Let $E$ be a Banach space, $E^*$ its dual space, and $w^*$ the weak$^*$ topology of $E^*$. For a subset $G$ of $E^*$, let $w^*_G$ be the subspace topology of $G$ that is induced from $w^*$. A subset $G$ of $E^*$ is said to be pseudo-absorbing if for each $f \in E^*$ there exists $r \neq 0$ such that $rf \in G$. Clearly, the open/closed unit ball is pseudo-absorbing.
I'm trying to generalize Theorem 3.28. in Brezis's Functional Analysis, i.e.,
Theorem: Let $G \subset E^*$ such that $0 \in G$. If $G$ is pseudo-absorbing and $w^*_G$ is metrizable, then $E$ is separable.

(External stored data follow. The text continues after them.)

DFT results

When PbMoV2 (Ama2) is calculated with DFT-LDA, the density of states within about 0.2 eV of the Fermi energy is 0.612 states/eV per atom.
We ran r2SCAN meta-GGA on RhIrSi2 (P21/m) (+1% (010) biaxial strain) (remark: doubtful: the average over energy may be far from the value at the Fermi level itself, and can even change the other way) and found that its density of states within about 0.2 eV of the Fermi energy is 0.299 states/eV per atom.
As measured, unstrained Sn2Fe3 (rhombohedral, R-3m) has an ordered moment of 2.02 μB (for Fe, 4.2 K). We ran r2SCAN meta-GGA on Sn2Fe3 (R-3m) (-3% (0001) biaxial strain) and found that its density of states within about 0.2 eV of the Fermi energy is 0.462 states/eV per atom, its spin polarization near E_F is -21.59 % and its maximum site-projected spin moment is 2.343 μB.
We ran WC on CuO (R3m) (+2.4% (0001) biaxial strain) and found that its density of states within about 0.2 eV of the Fermi energy is 1.257 states/eV per atom.
We ran DFT (PBEsol) on Pt2Pd2Rh (C2/m) and found that its density of states within about 0.2 eV of the Fermi energy is 1.849 states/eV per atom.
We ran AM05 on Ni2Au2W (C2/m) (keeping the WPt2Ni2 lattice) and found that its density of states within about 0.2 eV of the Fermi energy is 0.616 states/eV per atom.
We ran DFT-LDA on Au4W (I4/m) (under uniaxial strain of -1% in the [100] direction) (remark: doubtful: the average over energy may be far from the value at the Fermi level itself, and can even change the other way) and found that its density of states within about 0.2 eV of the Fermi energy is 0.975 states/eV per atom.
When Zn2Al2Au2Sc3 (Cm) is calculated with optB88-vdW, the density of states within about 0.2 eV of the Fermi energy is 0.611 states/eV per atom.
When ZnLi3 (Fm-3m) is calculated with r2SCAN meta-GGA, the density of states within about 0.2 eV of the Fermi energy is 0.431 states/eV per atom, the average Fermi velocity is 7.936 10⁵ m/s, the polycrystalline shear modulus in the Voigt-Reuss-Hill approximation is 8.45 GPa, the Hill-averaged Young's modulus is 22.71 GPa, the stiffness matrix element C11 is 26.49 GPa and the stiffness matrix element C12 is 22.89 GPa.
We ran GAM on Ti2BiSb3 (Fmm2) (-0.5% biaxial strain in the (001) plane) and found that its density of states within about 0.2 eV of the Fermi energy is 0.482 states/eV per atom, its energy difference ΔE with respect to the unstrained lattice is 1.035 meV/atom and its avg. in-plane stress (+ = tension) is -0.888 GPa.
When BaIr (Pnma) is calculated with OFR2, the density of states within about 0.2 eV of the Fermi energy is 0.428 states/eV per atom and the energy difference ΔE with respect to the R-3m phase is 13.72 meV/atom.
When AlMgY2 (P4/mmm) is calculated with DFT-LDA, the density of states within about 0.2 eV of the Fermi energy is 0.697 states/eV per atom and the average Fermi velocity is 2.840 10⁵ m/s.
When CoNb (Pm-3m) is calculated with HSE06 hybrid DFT, the density of states within about 0.2 eV of the Fermi energy is 0.268 states/eV per atom, the spin polarization near E_F is 19.11 % and the maximum site-projected spin moment is 1.861 μB.
We ran DFT (PBEsol) on hcp Ru (P63/mmc) and found that its density of states within about 0.2 eV of the Fermi energy is 0.796 states/eV per atom and its average Fermi velocity is 6.559 10⁵ m/s.
When As4Te3 (R-3m) (keeping the As4Se3 lattice) is calculated with HSE06+D3(BJ), the density of states within about 0.2 eV of the Fermi energy is 0.159 states/eV per atom.
We ran r2SCAN meta-GGA on In2Ga2La2O (I4/mmm) (remark: doubtful: the average over energy may be far from the value at the Fermi level itself, and can even change the other way) and found that its density of states within about 0.2 eV of the Fermi energy is 0.569 states/eV per atom.
When FeMn3Y2Si4 (P-4m2) (shear strain of +4.5% between the [001] and [110] directions) is calculated with EV93, the density of states within about 0.2 eV of the Fermi energy is 0.516 states/eV per atom, the spin polarization near E_F is -17.22 % and the maximum site-projected spin moment is 2.125 μB.
When UNI (P4/nmm) is calculated with rev-vdW-DF2 (remark: doubtful), the density of states within about 0.2 eV of the Fermi energy is 1.382 states/eV per atom and the spin polarization near E_F is 99.93 %.
We ran v2-sregTM on Cu5AuAg2 (Amm2) and found that its density of states within about 0.2 eV of the Fermi energy is 0.284 states/eV per atom.
We ran r2SCAN meta-GGA on Cu2Pd5Cr (I4/mmm) (remark: not the ground state) and found that its density of states within about 0.2 eV of the Fermi energy is 0.947 states/eV per atom, its spin polarization near E_F is 38.49 %, its polycrystalline shear modulus in the Voigt-Reuss-Hill approximation is 54.50 GPa, its Hill-averaged Young's modulus is 147.6 GPa, its stiffness matrix element C11 is 218.9 GPa and its stiffness matrix element C12 is 135.3 GPa.
When TaSe2 (R-3m) is calculated with DFT-LDA, the density of states within about 0.2 eV of the Fermi energy is 0.575 states/eV per atom.
When TaAl2C2 (Immm) is calculated with r2SCAN+SOC, the density of states within about 0.2 eV of the Fermi energy is 0.350 states/eV per atom.
We ran rMS-RPBEl on CoIrAgCu (Pmm2) and found that its density of states within about 0.2 eV of the Fermi energy is 0.747 states/eV per atom, its average Fermi velocity is 3.836 10⁵ m/s, its spin polarization near E_F is -20.62 % and its maximum site-projected spin moment is 1.933 μB.
We ran HSE06 hybrid DFT on Hf4InAl (Cmmm) and found that its density of states within about 0.2 eV of the Fermi energy is 0.302 states/eV per atom.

Could you have a check on my attempt?
Proof: Assume $w^*_G$ is metrizable by a metric $d$ on $G$. Let $$ U_n := \left \{ f \in G ; d(f, 0) < \frac{1}{n+1} \right \} \quad \forall n \in \mathbb N. $$
Then $U_n$ is a neighborhood (nbh) of $0$ in $w^*_G$. Then there is a nbh $W_n$ of $0$ in $w^*$ such that $U_n = W_n \cap G$. Then there is a nbh $V_n$ of $0$ in $w^*$, with the form $$ V_n = \{f \in E^* ; |\langle f, x\rangle| < 1 \text{ for all } x \in D_n\}, $$ for some finite subset $D_n$ of $E$, such that $V_n \subset W_n$. Let $K_n := V_n \cap G$. Then $K_n \subset U_n$ and $K_n$ is a nbh of $0$ in $w^*_G$. Clearly, $$ K_n = \{f \in G ; |\langle f, x\rangle| < 1 \text{ for all } x \in D_n\}. $$
Let $D := \bigcup_n D_n$. Then $D$ is countable. Let $F$ be a vector space spanned by $D$. Then $F$ is separable. It suffices to prove that $F$ is dense in $E$. Fix $f\in E^*$ such that $f(x)=0$ for all $x \in D$. By Hahn-Banach theorem, it suffices to prove $f=0$. Because $G$ is pseudo-absorbing, there is $r \neq 0$ such that $rf \in G$. It follows that $rf \in K_n$ and thus $rf\in U_n$ for all $n$. So $rf=0$ and thus $f=0$. This completes the proof.